### What Is the Least Squares Method?

The "least squares" method is a form of mathematical regression analysis used to determine the line of best fit for a set of data, providing a visual demonstration of the relationship between the data points. Each point of data represents the relationship between a known independent variable and an unknown dependent variable.

### What Does the Least Squares Method Tell You?

The least squares method provides the overall rationale for the placement of the line of best fit among the data points being studied. The most common application of this method, which is sometimes referred to as "linear" or "ordinary", aims to create a straight line that minimizes the sum of the squares of the errors that are generated by the results of the associated equations, such as the squared residuals resulting from differences in the observed value, and the value anticipated, based on that model.

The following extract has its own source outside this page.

DFT results

Within PET-MAD-S 1.6 (machine-learned potential), Ti<sub>3</sub>CN<sub>2</sub> in P-3m1 is found to have a lowest ω<sub>opt</sub>(Γ) (< 0 if imaginary) of 173.5 1/cm.
The (11-20) surface of hexagonal ZnS (11.3-Å-thick slab) was studied in HSE06@PBE, where its ionization potential (IP) equals 6.95 eV. Experiment gives ZnS (phase not stated) an ionisation energy of 7.5 eV (photothreshold).
W substituting for Ta in HfTaC2 in R-3m (25% W) was studied in rev-vdW-DF2, where its DOS within ~0.4 eV of E<sub>F</sub> equals 0.281 states/eV per atom.
Within MACE-MPA-0 (machine-learned potential), a neutral Mo interstitial in Mo in Im-3m (32-atom cell, from the pure elements) is found to have a formation enthalpy of 8.76 eV.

This method of regression analysis begins with a set of data points to be plotted on an x- and y-axis graph. An analyst using the least squares method will generate a line of best fit that explains the potential relationship between independent and dependent variables.

In regression analysis, dependent variables are illustrated on the vertical y-axis, while independent variables are illustrated on the horizontal x-axis. These designations will form the equation for the line of best fit, which is determined from the least squares method.

In contrast to a linear problem, a non-linear least squares problem has no closed solution and is generally solved by iteration. The discovery of the least squares method is attributed to Carl Friedrich Gauss, who discovered the method in 1795.

### Key Takeaways

- The least squares method is a statistical procedure to find the best fit for a set of data points by minimizing the sum of the offsets or residuals of points from the plotted curve.
- Least squares regression is used to predict the behavior of dependent variables.

### Example of the Least Squares Method

An example of the least squares method is an analyst who wishes to test the relationship between a company’s stock returns, and the returns of the index for which the stock is a component. In this example, the analyst seeks to test the dependence of the stock returns on the index returns. To achieve this, all of the returns are plotted on a chart. The index returns are then designated as the independent variable, and the stock returns are the dependent variable. The line of best fit provides the analyst with coefficients explaining the level of dependence.

### The Line of Best Fit Equation

The line of best fit determined from the least squares method has an equation that tells the story of the relationship between the data points. Line of best fit equations may be determined by computer software models, which include a summary of outputs for analysis, where the coefficients and summary outputs explain the dependence of the variables being tested.

### Least Squares Regression Line

If the data shows a leaner relationship between two variables, the line that best fits this linear relationship is known as a least squares regression line, which minimizes the vertical distance from the data points to the regression line. The term “least squares” is used because it is the smallest sum of squares of errors, which is also called the "variance".